Funny, pointed and relevant: this is one of the best pieces of campaign artwork I’ve seen put out by the party this year.
* Mark Pack is Party President and is the editor of Liberal Democrat Newswire.
Funny, pointed and relevant: this is one of the best pieces of campaign artwork I’ve seen put out by the party this year.
* Mark Pack is Party President and is the editor of Liberal Democrat Newswire.
25 Comments
Typical Met Police ineptitude.
The alias is ‘Bozza’, not ‘Bozzer’. 🙂
Very Hard hitting, hope it makes a decent impact.
If only the glasses didn’t make Brian Paddick look like John Major…..
Negative campaigning works best when it is not so obviously negative and when it communicates killer facts straightforwardly and concisely. Crime under X up Y, Crime under S up T. I suspect this is better at raising internal morale than changing minds.
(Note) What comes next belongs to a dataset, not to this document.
[-0.834, 5.954, -17.083], [0.892, 2.484, -17.078], [0.04, 8.553, -17.074], [-1.71, 3.37, -17.065], [0.048, 4.24, -15.053], [2.646, 3.337, -15.022], [-0.886, 1.656, -14.963], [0.907, 6.811, -14.954], [-2.565, 5.092, -14.899], [0.878, 2.63, -13.254], [4.154, 4.259, -13.129], [-0.564, 5.744, -13.051], [-1.853, 3.237, -12.549], [1.8, 4.811, -12.497], [2.229, 2.219, -10.873], [-2.156, 4.139, -9.976], [2.154, 4.649, -9.93], [-0.002, 4.296, -8.4], [4.315, 4.293, -8.4], [0.02, 2.138, -6.893], [-0.016, 6.458, -6.89], [-2.16, 2.16, -5.344], [2.16, 2.16, -5.344], [-2.16, 4.319, -3.818], [2.16, 4.319, -3.818], [4.319, 4.319, -2.29], [0.0, 4.319, -2.29], [0.0, 2.16, -0.764], [0.0, 6.478, -0.764], [-2.16, 2.16, 0.764], [2.16, 2.16, 0.764], [-2.16, 4.319, 2.29], [2.16, 4.319, 2.29], [4.319, 4.319, 3.818], [0.0, 4.319, 3.818], [0.0, 2.16, 5.344], [0.0, 6.478, 5.344], [2.163, 6.48, 6.854], [-2.156, 6.489, 6.855], [1.813, 4.32, 8.391], [-2.002, 4.329, 8.428], [-0.077, 0.088, 9.343], [1.656, 3.978, 10.962], [-1.09, 4.637, 10.993], [0.727, 1.613, 11.515], [2.205, 6.329, 11.59], [-0.487, 7.373, 11.723], [-2.94, 3.928, 13.36], [-0.339, 3.087, 13.412], [0.496, 5.611, 13.428], [3.133, 4.826, 13.487], [-2.089, 6.544, 13.522], [-1.217, 4.785, 15.53], [-2.079, 2.217, 15.538], [-0.33, 7.388, 15.542], [0.518, 1.343, 15.547], [1.374, 3.946, 15.55], [3.114, 4.8, 17.633], [-2.076, 6.522, 17.624], [-2.936, 3.93, 17.647], [0.518, 5.662, 17.639], [-0.349, 3.074, 17.642], [0.52, 1.342, 19.743], [-0.346, 7.388, 19.743], [-1.21, 4.798, 19.745], [-2.072, 2.206, 19.745], [1.382, 3.932, 19.74], [3.106, 4.795, 21.838], [-2.068, 6.527, 21.844], [-2.938, 3.934, 21.86], [0.52, 5.659, 21.846], [-0.342, 3.064, 21.852]]}, "structure_relaxed_in_r2scan": {"lattice_angstrom": [[4.319, 4.319, 0.0], [-4.319, 4.319, 0.0], [-2.973, -0.291, 40.917]], "species": ["Al", "Al", "Al", "Al", "Al", "Ti", "Ti", "Ti", "Ti", "Ti", "As", "As", "As", "In", "Ti", "In", "As", "As", "In", "In", "As", "As", "In", "In", "As", "As", "In", "In", "As", "As", "In", "In", "As", "As", "In", "In", "As", "As", "In", "In", "As", "As", "In", "Ti", "In", "As", "As", "As", "Ti", "Ti", "Ti", "Ti", "Ti", "Al", "Al", "Al", "Al", "Al", "Ti", "Ti", "Ti", "Ti", "Ti", "Al", "Al", "Al", "Al", "Al", "Ti", "Ti", "Ti", "Ti", "Ti"], "cartesian_positions_angstrom": [[1.771, 5.099, -17.065], [-0.83, 5.954, -17.068], [0.889, 2.473, -17.061], [0.046, 8.551, -17.063], [-1.699, 3.366, -17.04], [0.064, 4.236, -15.054], [2.651, 3.325, -15.031], [-0.883, 1.644, -14.962], [0.898, 6.838, -14.962], [-2.547, 5.088, -14.923], [0.89, 2.609, -13.257], [4.14, 4.252, -13.102], [-0.512, 5.739, -13.051], [-1.838, 3.223, -12.593], [1.805, 4.78, -12.499], [2.27, 2.228, -10.887], [-2.161, 4.138, -9.978], [2.147, 4.672, -9.91], [-0.006, 4.296, -8.404], [4.313, 4.292, -8.407], [0.014, 2.138, -6.874], [-0.018, 6.458, -6.868], [-2.16, 2.16, -5.344], [2.16, 2.16, -5.344], [-2.16, 4.319, -3.818], [2.16, 4.319, -3.818], [4.319, 4.319, -2.29], [0.0, 4.319, -2.29], [0.0, 2.16, -0.764], [0.0, 6.478, -0.764], [-2.16, 2.16, 0.764], [2.16, 2.16, 0.764], [-2.16, 4.319, 2.29], [2.16, 4.319, 2.29], [4.319, 4.319, 3.818], [0.0, 4.319, 3.818], [0.0, 2.16, 5.344], [0.0, 6.478, 5.344], [2.162, 6.477, 6.882], [-2.157, 6.478, 6.881], [1.791, 4.311, 8.388], [-2.0, 4.322, 8.454], [-0.087, 0.121, 9.369], [1.684, 3.973, 10.98], [-1.073, 4.655, 11.068], [0.727, 1.655, 11.538], [2.213, 6.309, 11.587], [-0.464, 7.379, 11.744], [-2.944, 3.942, 13.406], [-0.372, 3.073, 13.447], [0.502, 5.606, 13.45], [3.14, 4.824, 13.518], [-2.09, 6.555, 13.543], [-1.219, 4.791, 15.532], [-2.084, 2.219, 15.555], [-0.327, 7.38, 15.552], [0.512, 1.342, 15.561], [1.365, 3.944, 15.558], [3.114, 4.797, 17.631], [-2.082, 6.526, 17.613], [-2.935, 3.934, 17.639], [0.515, 5.659, 17.639], [-0.358, 3.072, 17.644], [0.517, 1.341, 19.709], [-0.349, 7.388, 19.707], [-1.214, 4.8, 19.714], [-2.078, 2.207, 19.709], [1.379, 3.932, 19.706], [3.106, 4.791, 21.776], [-2.076, 6.532, 21.776], [-2.939, 3.94, 21.796], [0.516, 5.664, 21.778], [-0.349, 3.062, 21.786]]}}, {"contact_face": "(001)", "contact_strains_percent": [2.4, 2.4], "area_angstrom2": 74.6, "formula": "Al27As38In32Ti36", "electron_barrier_eV": -0.27, "hole_barrier_eV": 0.52, "interface_energy_J_per_m2": 0.38, "rough_electron_barriers_at_the_semiconductors_upper_and_lower_faces_from_the_field_in_its_middle_eV": [-0.12, -0.42], "k_mesh": [4, 4, 1], "largest_force_eV_per_angstrom": 0.045, "relaxation_settled": true, "thickest_mixed_layer_angstrom": 0.7, "contact_atoms": 63, "contact_atoms_over_3.6_angstrom_from_the_semiconductors": 39, "structure_from_the_learned_potential": {"lattice_angstrom": [[8.638, 0.0, 0.0], [0.0, 8.638, 0.0], [0.087, 2.89, 39.201]], "species": ["Al", "Al", "Al", "Al", "Al", "Al", "Al", "Al", "Al", "Ti", "Ti", "Ti", "Ti", "Ti", "Ti", "Ti", "Ti", "Ti", "As", "As", "As", "As", "As", "In", "In", "Ti", "In", "In", "As", "As", "As", "As", "In", "In", "In", "In", "As", "As", "As", "As", "In", "In", "In", "In", "As", "As", "As", "As", "In", "In", "In", "In", "As", "As", "As", "As", "In", "In", "In", "In", "As", "As", "As", "As", "In", "In", "In", "In", "As", "As", "As", "As", "In", "In", "In", "In", "As", "As", "As", "As", "In", "In", "In", "In", "As", "As", "As", "As", "As", "Ti", "Ti", "Ti", "Ti", "Ti", "Ti", "Ti", "Ti", "Al", "Al", "Al", "Al", "Al", "Al", "Al", "Al", "Al", "Ti", "Ti", "Ti", "Ti", "Ti", "Ti", "Ti", "Ti", "Ti", "Al", "Al", "Al", "Al", "Al", "Al", "Al", "Al", "Al", "Ti", "Ti", "Ti", "Ti", "Ti", "Ti", "Ti", "Ti", "Ti"], "cartesian_positions_angstrom": [[4.959, 0.674, -16.551], [4.933, 3.651, -16.527], [2.03, 0.704, -16.51], [7.856, 0.696, -16.514], [4.949, 6.445, -16.502], [7.853, 6.453, -16.47], [7.845, 3.623, -16.46], [2.042, 3.617, -16.456], [2.056, 6.454, -16.435], [6.322, 2.15, -14.683], [3.538, 2.134, -14.669], [3.539, 7.933, -14.58], [6.397, 7.893, -14.55], [6.322, 5.042, -14.436], [0.586, 2.122, -14.421], [0.649, 7.968, -14.412], [0.661, 5.002, -14.407], [3.53, 5.036, -14.393], [7.564, 0.817, -12.836], [2.326, 0.706, -12.827], [4.897, 3.275, -12.76], [8.004, 6.414, -12.748], [4.835, 6.702, -12.734], [2.064, 3.396, -12.256], [7.669, 3.524, -12.221], [5.128, 0.703, -12.201], [2.131, 6.403, -11.803], [6.488, 6.61, -10.551], [2.107, 8.576, -10.228], [2.223, 4.436, -9.897], [6.266, 0.433, -9.836], [6.66, 4.155, -9.809], [8.635, 0.12, -8.533], [4.118, 8.534, -8.395], [4.352, 4.157, -8.418], [0.134, 4.38, -8.282], [4.32, 6.36, -6.91], [4.29, 2.056, -6.863], [0.008, 6.609, -6.909], [0.028, 2.172, -6.871], [6.478, 2.16, -5.344], [6.478, 6.478, -5.344], [2.16, 2.16, -5.344], [2.16, 6.478, -5.344], [6.478, 4.319, -3.818], [6.478, 0.0, -3.818], [2.16, 4.319, -3.818], [2.16, 0.0, -3.818], [0.0, 0.0, -2.29], [0.0, 4.319, -2.29], [4.319, 0.0, -2.29], [4.319, 4.319, -2.29], [0.0, 2.16, -0.764], [0.0, 6.478, -0.764], [4.319, 2.16, -0.764], [4.319, 6.478, -0.764], [2.16, 6.478, 0.764], [2.16, 2.16, 0.764], [6.478, 6.478, 0.764], [6.478, 2.16, 0.764], [2.16, 0.0, 2.29], [2.16, 4.319, 2.29], [6.478, 0.0, 2.29], [6.478, 4.319, 2.29], [4.319, 4.319, 3.818], [4.319, 0.0, 3.818], [0.0, 4.319, 3.818], [0.0, 0.0, 3.818], [4.319, 6.478, 5.344], [4.319, 2.16, 5.344], [0.0, 6.478, 5.344], [0.0, 2.16, 5.344], [6.478, 2.163, 6.775], [6.478, 6.483, 6.877], [2.159, 2.162, 6.883], [2.159, 6.484, 6.929], [6.473, 4.26, 8.33], [6.47, 0.066, 8.33], [2.148, 0.03, 8.472], [2.154, 4.296, 8.471], [8.537, 0.512, 9.914], [4.394, 0.503, 9.911], [4.398, 3.836, 9.917], [8.545, 3.84, 9.918], [8.083, 6.485, 11.087], [4.858, 6.486, 11.092], [2.152, 0.634, 11.903], [2.156, 3.697, 11.91], [6.472, 2.144, 12.428], [0.25, 2.165, 12.502], [4.058, 2.158, 12.508], [6.474, 4.796, 12.679], [6.469, 8.132, 12.698], [0.533, 5.146, 12.933], [0.54, 7.82, 12.933], [3.762, 7.82, 12.939], [3.774, 5.144, 12.94], [2.151, 0.769, 14.685], [2.152, 3.559, 14.684], [2.153, 6.481, 14.778], [7.885, 0.744, 14.799], [5.065, 3.582, 14.8], [7.886, 3.585, 14.801], [5.062, 0.742, 14.801], [7.818, 6.482, 14.844], [5.133, 6.483, 14.843], [3.578, 7.926, 16.742], [3.579, 5.034, 16.735], [3.589, 2.163, 16.703], [0.732, 7.927, 16.74], [0.73, 5.035, 16.743], [0.723, 2.163, 16.708], [6.474, 7.942, 16.781], [6.472, 5.018, 16.78], [6.474, 2.163, 16.812], [5.012, 0.724, 18.737], [5.021, 6.476, 18.736], [5.011, 3.606, 18.744], [2.156, 0.73, 18.726], [2.155, 6.48, 18.734], [2.16, 3.597, 18.73], [7.938, 0.719, 18.734], [7.924, 6.48, 18.734], [7.933, 3.605, 18.738], [3.58, 7.925, 20.709], [3.579, 5.048, 20.739], [3.582, 2.149, 20.734], [0.72, 7.92, 20.732], [0.716, 5.047, 20.716], [0.724, 2.151, 20.716], [6.48, 7.919, 20.705], [6.481, 5.048, 20.729], [6.485, 2.149, 20.7]]}, "structure_relaxed_in_r2scan": {"lattice_angstrom": [[8.638, 0.0, 0.0], [0.0, 8.638, 0.0], [0.1, 2.863, 39.175]], "species": ["Al", "Al", "Al", "Al", "Al", "Al", "Al", "Al", "Al", "Ti", "Ti", "Ti", "Ti", "Ti", "Ti", "Ti", "Ti", "Ti", "As", "As", "As", "As", "As", "In", "In", "Ti", "In", "In", "As", "As", "As", "As", "In", "In", "In", "In", "As", "As", "As", "As", "In", "In", "In", "In", "As", "As", "As", "As", "In", "In", "In", "In", "As", "As", "As", "As", "In", "In", "In", "In", "As", "As", "As", "As", "In", "In", "In", "In", "As", "As", "As", "As", "In", "In", "In", "In", "As", "As", "As", "As", "In", "In", "In", "In", "As", "As", "As", "As", "As", "Ti", "Ti", "Ti", "Ti", "Ti", "Ti", "Ti", "Ti", "Al", "Al", "Al", "Al", "Al", "Al", "Al", "Al", "Al", "Ti", "Ti", "Ti", "Ti", "Ti", "Ti", "Ti", "Ti", "Ti", "Al", "Al", "Al", "Al", "Al", "Al", "Al", "Al", "Al", "Ti", "Ti", "Ti", "Ti", "Ti", "Ti", "Ti", "Ti", "Ti"], "cartesian_positions_angstrom": [[4.956, 0.706, -16.601], [4.938, 3.681, -16.572], [2.005, 0.73, -16.568], [7.849, 0.727, -16.566], [4.943, 6.462, -16.564], [7.833, 6.481, -16.528], [7.82, 3.654, -16.508], [2.025, 3.648, -16.507], [2.031, 6.484, -16.488], [6.32, 2.163, -14.71], [3.528, 2.167, -14.744], [3.532, 7.957, -14.682], [6.383, 7.922, -14.636], [6.304, 5.077, -14.506], [0.571, 2.166, -14.475], [0.63, 8.01, -14.481], [0.665, 5.028, -14.454], [3.518, 5.064, -14.44], [7.556, 0.787, -12.866], [2.342, 0.759, -12.959], [4.87, 3.288, -12.814], [8.0, 6.419, -12.82], [4.821, 6.79, -12.797], [2.059, 3.438, -12.309], [7.665, 3.53, -12.304], [5.118, 0.718, -12.229], [2.123, 6.517, -11.81], [6.474, 6.615, -10.611], [2.161, 8.687, -10.165], [2.202, 4.456, -9.928], [6.26, 0.428, -9.818], [6.662, 4.142, -9.857], [8.672, 0.094, -8.552], [4.121, 8.493, -8.359], [4.34, 4.133, -8.443], [0.121, 4.366, -8.285], [4.327, 6.321, -6.884], [4.296, 2.044, -6.854], [0.003, 6.595, -6.896], [0.021, 2.152, -6.867], [6.478, 2.16, -5.344], [6.478, 6.478, -5.344], [2.16, 2.16, -5.344], [2.16, 6.478, -5.344], [6.478, 4.319, -3.818], [6.478, 0.0, -3.818], [2.16, 4.319, -3.818], [2.16, 0.0, -3.818], [0.0,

I half-agree with Mark and half-agree with Bill. This is definitely the right theme – contrasting the tired antics of Ken and Boris with a new start. But Bill is right – should be shorter, punchier and wititer so it doesn’t leave a nasty feeling behind.
I actually don’t think looking like John Major is necessarily bad in this contest. There are a lot of Londoners who would like somone competent and even a bit boring rather than the grandstanding of Boris and Ken. Even if this is not a majority, there is a sizeable group of people who are crying out for dull competence!
Being a white, gentile male I am maybe not the best person to say this, but how important is it if a glorified railway controller like the London mayor may harbour politically incorrect or discriminatory views? (which the leaflet tries to suggest about Livingstone but doesn’t have the guts to actually say). It’s not like he is going to introduce separate Jewish carriages and buses which will get to their destinations later than the gentile ones.
it’s really sad to see Brian Paddick – for whom i have a huge amount of respect – allow his name to be put to this ‘charge sheet’ which scurrilously takes Ken’s obvious jokes and other comments and twists them so hard the truth was long ago squeezed out.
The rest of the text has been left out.